Most QEMU CVEs are related to devices that should never be used in cloud provider scenarios (you'll often find that they are disabled in RHEL for this exact reason). If anything, prompt handling of vulnerabilities in those devices is a sign of taking security seriously...

Not sure about OP; it is more of an appeal to authority here: https://www.hackerneue.com/item?id=13484146

No doubt in my mind Google has the top-tier working on this, at least now that GCE is public-facing. I was impressed to read they actively monitor/mitigate Rowhammer, something I've not seen mentioned anywhere else (could just be my ignorance).

peterwwillis
QEMU is a 14 year old codebase designed for research and cross-platform emulation. It is not developed with a focus toward ongoing security testing/auditing.

Xen uses a stripped-down QEMU to boot unpatched guest OSes. However, even Xen doesn't test its qemu-xen components extensively. Writing a new purpose-built emulator (assuming you know what you're doing) is a better idea.
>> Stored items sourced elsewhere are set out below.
They can include metastable forms and reference structures, such as a clean host or a free molecule. Learned potentials proposed many of the starting structures, and made any amorphous part.

A periodic cell (Ga11HHf40In11O157Zn44, charge +1), relaxed in r2SCAN:
264
Lattice="11 0 0 0 11 0 0 0 26.5684" pbc="T T T"
O 4.363 8.578 0.179
O 10.949 7.075 0.568
O 2.96 6.437 0.667
In 1.488 2.46 0.81
O 6.745 8.934 0.928
O 9.7 9.469 0.872
Zn 7.337 7.079 1.106
Zn 0.13 10.768 1.05
Zn 5.954 1.703 1.314
O 6.195 5.494 1.32
O 1.355 4.437 1.425
Zn 2.78 8.324 1.42
O 1.818 9.933 1.529
O 5.137 10.925 1.529
In 7.971 10.46 1.611
Zn 4.473 6.086 1.912
O 10.883 1.575 2.03
Zn 3.307 0.002 2.154
Zn 10.126 7.921 2.174
O 7.852 1.388 2.36
O 2.623 1.818 2.468
O 5.491 3.095 2.543
Zn 5.486 9.107 2.525
Zn 6.973 4.264 2.639
Ga 9.33 2.327 2.804
O 8.944 4.109 2.778
O 8.385 7.271 2.787
O 4.147 7.757 2.916
Zn 0.952 5.019 3.113
In 3.786 3.134 3.647
O 0.033 6.564 3.641
O 7.003 9.934 3.59
Zn 1.016 1.859 3.717
O 4.172 5.319 3.89
O 10.238 9.206 3.925
O 4.004 10.587 4.016
H 5.132 5.3 4.146
In 8.914 5.771 4.171
O 1.755 3.671 4.298
Zn 5.799 0.277 4.363
O 10.033 1.9 4.542
Zn 8.206 8.776 4.544
O 6.911 4.965 4.565
O 2.179 8.394 4.596
Ga 3.627 7.102 4.71
Ga 0.393 7.999 4.763
Zn 10.173 10.963 4.752
O 5.031 2.094 5.041
O 1.301 0.344 5.101
Ga 2.752 10.068 5.184
Zn 6.378 3.395 5.51
O 8.258 7.232 5.709
O 5.097 7.469 5.745
O 10.052 5.007 5.835
Zn 1.086 4.756 5.868
Zn 9.604 3.11 6.106
O 8.898 10.391 6.107
O 2.465 6.145 6.164
Zn 6.526 6.204 6.214
O 6.034 10.9 6.376
O 0.115 7.949 6.576
Ga 1.198 1.396 6.653
O 7.799 2.465 6.704
Zn 4.691 1.336 6.777
Zn 5.402 9.063 6.772
Ga 7.717 0.543 6.938
O 0.541 3.081 6.871
O 5.37 4.55 6.903
O 3.307 9.522 6.897
O 2.865 1.163 7.404
In 9.485 6.62 7.351
Zn 10.253 9.607 7.401
Zn 3.719 5.339 7.494
Zn 2.017 7.746 7.537
O 0.037 0.412 7.684
O 7.637 5.573 7.985
In 6.586 3.697 8.449
O 6.368 8.379 8.362
O 5.246 2.056 8.503
Ga 2.682 10.507 8.478
O 7.713 0.321 8.749
Zn 0.667 3.92 8.705
O 10.701 5.594 8.727
O 3.467 6.953 8.821
O 9.419 8.426 8.751
O 1.4 9.191 8.781
O 2.628 4.197 8.863
Zn 3.329 2.403 9.216
Ga 0.239 0.967 9.444
Zn 4.652 8.384 9.463
Zn 5.747 0.59 9.644
In 6.76 6.499 9.645
O 4.202 10.28 9.598
O 2.045 0.822 9.828
O 10.698 2.649 9.803

Ga -1.074 5.307 10.507
N 6.052 5.513 10.482
Ga 1.72 6.828 10.509
N -2.003 7.019 10.469
Ga 4.513 8.332 10.505
N 0.78 8.538 10.481
Ga 9.591 2.301 11.341
Ga 1.546 3.821 11.341
Ga 6.801 0.773 11.353
N 3.082 0.954 11.396
N 5.879 2.478 11.404
N 8.671 3.998 11.396
Ga 4.346 5.328 11.353
N 0.624 5.517 11.396
Ga -3.688 6.836 11.376
N 3.419 7.03 11.404
Ga -0.931 8.333 11.376
N -4.624 8.546 11.397
N -0.915 1.69 13.243
N 1.873 3.204 13.243
N -3.383 6.276 13.232
N -0.628 7.771 13.232
N 7.128 0.179 13.253
Ga 2.837 1.518 13.264
Ga 5.587 3.017 13.342
Ga 8.362 4.556 13.328
N 4.666 4.73 13.253
Ga 0.324 6.08 13.328
Ga 3.125 7.569 13.342
Ga 5.881 9.059 13.264
Ga 0.074 3.194 13.842
Ga 5.335 0.118 13.889
Ga 8.135 1.659 13.873
Ga 2.877 4.693 13.873
Ga 5.694 6.201 13.889
N 1.709 0.182 14.103
N 4.484 1.706 14.136
N 7.284 3.232 14.122
N -0.775 4.757 14.098
N 2.021 6.263 14.122
N 4.826 7.78 14.136
Ga -2.294 7.555 14.227
H 1.554 0.468 15.069
S -1.978 6.975 16.359
H -2.576 8.075 16.851

A slab (Ga48H2N48S), relaxed in r2SCAN+rVV10 with the first 48 atoms held:
99
Lattice="10.8451 0 0 -4.9375 9.0948 0 0 0 26" pbc="T T F"
N 8.517 0.959 5
N 0.464 2.475 5
N 3.256 3.991 5
N 6.048 5.507 5
N -2.005 7.022 5
N 0.787 8.538 5
Ga 1.319 0.9 5.248
Ga 4.111 2.416 5.248
Ga 6.903 3.932 5.249
Ga -1.15 5.448 5.248
Ga 1.642 6.963 5.248
Ga 4.434 8.479 5.248
Ga 6.825 0.746 5.797
Ga -1.228 2.262 5.797
Ga 1.564 3.777 5.797
Ga 4.356 5.293 5.797
Ga -3.697 6.809 5.797
Ga -0.904 8.325 5.797
N 3.105 0.939 5.881
N 5.897 2.455 5.882
N -2.155 3.97 5.882
N 0.637 5.486 5.881
N 3.429 7.002 5.881
N -4.624 8.518 5.881
N 7.118 0.207 7.729
N -0.935 1.723 7.729
N 1.857 3.238 7.729
N 4.649 4.754 7.729
N -3.404 6.27 7.729
N -0.612 7.786 7.729
Ga -0.011 0.02 7.779
Ga 2.781 1.536 7.779
Ga 5.574 3.052 7.779
Ga -2.48 4.567 7.779
Ga 0.313 6.083 7.779
Ga 3.105 7.599 7.779
N 1.699 0.199 8.649
Ga 8.215 1.515 8.622
N 4.491 1.715 8.649
Ga 0.163 3.03 8.622
N 7.283 3.232 8.65
Ga 2.955 4.546 8.622
N -0.769 4.747 8.649
Ga 5.747 6.062 8.622
N 2.023 6.262 8.649
Ga -2.306 7.577 8.622
N 4.815 7.778 8.649
Ga 0.486 9.093 8.622
Ga 1.389 0.771 10.495
N 8.528 0.965 10.48
Ga 4.185 2.279 10.506
N 0.464 2.474 10.472
Ga 6.98 3.782 10.509
N 3.243 3.984 10.485
Ga -1.069 5.299 10.506
N 6.042 5.5 10.48
Ga 1.727 6.818 10.508
N -2.003 7.021 10.48
Ga 4.509 8.343 10.506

edit: Or use PV guests, and skip all potential QEMU flaws.

rwmj OP
Sorry, this is completely wrong FUD. Paolo Bonzini and I work at Red Hat and there is constant review of the QEMU codebase, both for code quality and security issues. Furthermore devices in RHEL are whitelisted. TCG ("cross-platform emulation") is not involved at all when you're using KVM. A newly written emulator would just have a new set of vulnerabilities. When you don't know what you're talking about, please just don't.
peterwwillis
I'm glad to hear that! When did you implement fuzzing coverage? After the 2016 Qemu mailing list article I read where they're asking someone to look into applying to Google's oss fuzzing project? And how does your whitelisted set compare to Xen's stripped-down qemu support?
rwmj OP
I'm actually fuzzing qemu's block device layer as we speak.

From the latest run:

    │        run time : 11 days, 23 hrs, 12 min, 49 sec    │  cycles done : 0      │
    │   last new path : 0 days, 12 hrs, 55 min, 7 sec      │  total paths : 364    │
    │ last uniq crash : none seen yet                      │ uniq crashes : 0      │
    │  last uniq hang : 0 days, 4 hrs, 4 min, 36 sec       │   uniq hangs : 2      │
Re the comparison with Xen's qemu, you can grab the sources for RHEL's qemu-kvm and qemu-kvm-rhev packages and examine the driver whitelists, patches and ./configure line yourself.